The day of the 2016 November election, I arrived in Paris from Los Angeles (I had voted by mail). There was just enough time to splash my face with water before sprinting off to see a French play at a venue on the outskirts of the city. I was jet-lagged and hungry. After the 3-hour experience in the theater with a neglected phone battery, I was immensely grateful to find a tiny creperie stand that was still serving. The menu listed traditional French and Middle Eastern ingredients, and the aromatic spices in combination with masterfully folded crepes were a reflection of the adaptive and creative acumen of the owner-operator-cook. He offered me a glass of his hot cinnamon tea at no cost if I could place my order in French. After his jovial adjustments to my pronunciation he handed me a cup of delicious perfection. As he cooked, he insisted on calling me a taxi driving friend he knew to ensure I would be safely returned to my hotel. The warming tea on a very cold night continued to flow.

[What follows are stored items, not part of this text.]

DFT results

rev-vdW-DF2 run on the reaction C2H5* → CH3* + CH2* on Mo/N-terminated β-Mo2N(001) (remark: this method missed its lab check) finished: forward barrier E_a,fwd, referenced to the adsorbed reactant = 1.09 eV
r²SCAN+rVV10//rev-vdW-DF2 run on elementary step HCOO* + * → HCO* + O* on Cu(111) (remark: the same calculation in rev-vdW-DF2 missed its lab check) finished: forward barrier E_a,fwd, referenced to the adsorbed reactant = 1.92 eV
optB88-vdW//rev-vdW-DF2 run on reaction Cu(P(CH3)3)* → Cu* + P(CH3)3* on Al-terminated θ-CuAl2(001) precovered with 10.9 Al per nm², 1.46 nm² of surface per periodic cell (remark: the same calculation in rev-vdW-DF2 missed its lab check on clean surfaces' barriers) finished: forward barrier E_a,fwd, referenced to the adsorbed reactant = 0.70 eV, E_a of the reverse step, with the products adsorbed apart as the reference = 0.58 eV, ΔE_TS relative to the clean surface (gas-phase reference for both) = -0.45 eV
r²SCAN+rVV10//rev-vdW-DF2 run on bond cleavage in adsorbed SiCl2I2 yielding SiClI2* + Cl* on the Mo/Si termination of tetragonal MoSi2(110) (remark: the same calculation in rev-vdW-DF2 missed its lab check) finished: forward barrier E_a,fwd, referenced to the adsorbed reactant = 0.32 eV, saddle-point energy with respect to the gaseous reactant = -2.30 eV
RPBE//rev-vdW-DF2 run on the reaction SiF4* → SiF3* + F* on Si-terminated Mo3Si(110) (remark: the reactant is unbound in this method, so this means little) finished: forward barrier E_a,fwd, referenced to the adsorbed reactant = 1.05 eV
rev-vdW-DF2 run on the reaction PF2* → PF* + F* on Si-terminated CoSi2(111) (remark: this method missed its lab check) finished: forward barrier E_a,fwd, referenced to the adsorbed reactant = 0.57 eV
RPBE//rev-vdW-DF2 run on the reaction CH2OH* → CHOH* + H* on Si-terminated MnP-type RhSi(011) (axes b < a < c) finished: forward barrier E_a,fwd, referenced to the adsorbed reactant = 1.04 eV
r²SCAN+rVV10//rev-vdW-DF2 run on dissociation of adsorbed C2 into 2 C adatoms on Ir(211) (remark: the same calculation in rev-vdW-DF2 missed its lab check) finished: forward barrier E_a,fwd, referenced to the adsorbed reactant = 1.49 eV
r²SCAN+rVV10//rev-vdW-DF2 run on TiHF(ads) → TiF(ads) + H(ads) on TiN(100) with mixed N/Ti termination (remark: the same calculation in rev-vdW-DF2 missed its lab check) finished: forward barrier E_a,fwd, referenced to the adsorbed reactant = 1.75 eV
r²SCAN+rVV10//rev-vdW-DF2 run on reaction Ir(cyclo[C(CHCH3)CHCHCHCH])(cod)* → Ir(cod)* + cyclo[C(CHCH3)CHCHCHCH]* on Al/Ir-terminated IrAl(110), cod: 1,5-cyclooctadiene (remark: the same calculation in rev-vdW-DF2 missed its lab check) finished: forward barrier E_a,fwd, referenced to the adsorbed reactant = 0.10 eV
rev-vdW-DF2 run on bond scission of adsorbed CH2NCH that gives CH2N* and CH* on the Si-terminated (10-12) surface of TaSi2 (remark: this method missed its lab check; the surface itself rearranges; the barrier may be far too high, as the path may not begin at the reactant's lowest pose) finished: forward barrier E_a,fwd, referenced to the adsorbed reactant = 1.02 eV
RPBE//rev-vdW-DF2 run on reaction Ti(cyclo[CCHCHCHCH])(N(CH3)2)3* → Ti(N(CH3)2)3* + cyclo[CCHCHCHCH]* on Si-terminated C54-TiSi2(111) (remark: the surface itself rearranges; DFT didn't follow the whole path) finished: forward barrier E_a,fwd, referenced to the adsorbed reactant = 1.11 eV
r²SCAN+rVV10//rev-vdW-DF2 run on the reaction CpH* → (Cp)* + H* on Ni/Si-terminated NiSi(111) (remark: the same calculation in rev-vdW-DF2 missed its lab check) finished: forward barrier E_a,fwd, referenced to the adsorbed reactant = 0.92 eV, saddle-point energy with respect to the gaseous reactant = -1.38 eV
RPBE//rev-vdW-DF2 run on the reaction PF3* → PF2* + F* on Al/Ni-terminated NiAl(110) finished: forward barrier E_a,fwd, referenced to the adsorbed reactant = 0.80 eV, saddle-point energy with respect to the gaseous reactant = 0.30 eV
optB88-vdW//rev-vdW-DF2 run on dissociation of adsorbed Ir(CH2CHCH2)3 into adsorbed Ir(CH2CHCH2)2(CH2CCH2) and an adsorbed H atom on Si-terminated IrSi(011) (axes b < a < c) (remark: the same calculation in rev-vdW-DF2 missed its lab check) finished: forward barrier E_a,fwd, referenced to the adsorbed reactant = 1.42 eV, saddle-point energy with respect to the gaseous reactant = -0.98 eV
rev-vdW-DF2 run on reaction Hf(N(CH3)2)(NH3)* → Hf(N(CH3)2)(NH2)* + H* on Hf/N-terminated HfN(100) (remark: this method missed its lab check; the program warned about an electronic state; the barrier may be too low, as DFT didn't follow the whole path) finished: forward barrier E_a,fwd, referenced to the adsorbed reactant = 0.25 eV
optB88-vdW//rev-vdW-DF2 run on elementary step SiF3CH3* + * → SiF2CH3* + F* on Ru(0001) (remark: the same calculation in rev-vdW-DF2 missed its lab check; DFT didn't follow the whole path) finished: forward barrier E_a,fwd, referenced to the adsorbed reactant = 0.50 eV, saddle-point energy with respect to the gaseous reactant = 0.11 eV
r²SCAN+rVV10//rev-vdW-DF2 run on bond scission step BHN(C(CH3)(NCH(CH3)2))(CH(CH3)2)(a) → BN(C(CH3)(NCH(CH3)2))(CH(CH3)2)(a) + H(a) on the Co(0001) facet (remark: the same calculation in rev-vdW-DF2 missed its lab check; its magnetic state may differ from rev-vdW-DF2's) finished: forward barrier E_a,fwd, referenced to the adsorbed reactant = 0.69 eV
optB88-vdW//rev-vdW-DF2 run on CH2CH(ads) → C2H2(ads) + H(ads) on RhAl(110) with mixed Al/Rh termination (remark: the same calculation in rev-vdW-DF2 missed its lab check) finished: forward barrier E_a,fwd, referenced to the adsorbed reactant = 0.71 eV
rev-vdW-DF2 run on formation of SiCl2* and dmap* from SiCl2OCH(CH2N(CH3)2)(CH3)* on the Ni-terminated (100) facet of δ-Ni2Si (indexed with b < a < c), dmap: 1-dimethylamino-2-propoxide (remark: this method missed its lab check; the barrier may be too low, as DFT didn't follow the whole path) finished: forward barrier E_a,fwd, referenced to the adsorbed reactant = 1.16 eV
optB88-vdW//rev-vdW-DF2 run on breakdown of CNH2 already adsorbed on molybdenum (110) into NH2* and adsorbed C (remark: the same calculation in rev-vdW-DF2 missed its lab check) finished: forward barrier E_a,fwd, referenced to the adsorbed reactant = 1.03 eV
rev-vdW-DF2 run on bond scission of adsorbed Al(CH3)F2 that gives AlF2* and CH3* on the Al-terminated (110) surface of Al3Ta (remark: this method missed its lab check) finished: forward barrier E_a,fwd, referenced to the adsorbed reactant = 0.94 eV, saddle-point energy with respect to the gaseous reactant = -1.14 eV
r²SCAN+rVV10//rev-vdW-DF2 run on reaction W((CH3)3CN)2(N(CH3)2)* → W((CH3)3CN)2* + N(CH3)2* on W(110) (remark: the same calculation in rev-vdW-DF2 missed its lab check) finished: forward barrier E_a,fwd, referenced to the adsorbed reactant = 1.01 eV
r²SCAN+rVV10//rev-vdW-DF2 run on the reaction SiClN(CH3)2* → SiN(CH3)2* + Cl* on Si-terminated NiSi2(111) (remark: the same calculation in rev-vdW-DF2 missed its lab check) finished: forward barrier E_a,fwd, referenced to the adsorbed reactant = 0.70 eV
RPBE//rev-vdW-DF2 run on the reaction CH2CHCHO* → CH2CHCO* + H* on Rh(111) finished: forward barrier E_a,fwd, referenced to the adsorbed reactant = 0.30 eV, saddle-point energy with respect to the gaseous reactant = -0.47 eV
RPBE//rev-vdW-DF2 run on loss of the last ligand from Al(N(CH3)3)* to form Al* and N(CH3)3* on Ni(111) finished: forward barrier E_a,fwd, referenced to the adsorbed reactant = 1.01 eV
optB88-vdW//rev-vdW-DF2 run on CH3CH(CH)CH3(ads) → CH3CH(C)CH3(ads) + H(ads) on CoAl(110) with mixed Al/Co termination (remark: the same calculation in rev-vdW-DF2 missed its lab check) finished: forward barrier E_a,fwd, referenced to the adsorbed reactant = 0.01 eV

We talked as if we had been long acquaintances, and in the course of our discussion he told me that giving away tea to people was part of his culture, his identity and his enjoyment of his work. That ensuring I had a trustworthy ride to my hotel was “a simple act of common care.” I thanked him of course, and we went on to discuss the nature of kindness — what strains are put upon it and the need to uphold it. “We must act from the heart,” he said. “This solidarity is what makes life have meaning.” He then casually ensured that I understood in advance that if I tried to pay for the several glasses of tea I had consumed by then, it would injure his intention. “For the crepe, of course! It is my livelihood and a service. But for the taxi, the tea, and the pronunciation lessons… no. That is my independence, my liberty and my expression of solidarity with you.”
Before the taxi arrived I took a napkin from the small stack by the hot sauce bottle, made a drawing on it, and gave it to him as I left. I knew it would best carry my appreciation and express my solidarity with him.
This is what we are doing in the arts and it is what the doing is about.
Without question, we urgently have to configure how to repair the economics for restoring livelihoods. As an arts community we have a unique and important role in that national effort. But the outpouring of what we are extending through every available means is about something else which we play a role in sustaining. With the floor having dropped out of our economic bottom-line, we have a cultural bottom-line to uphold and exchange. It involves the liberty to express solidarity from the logic of our common care and to act upon it without hesitation.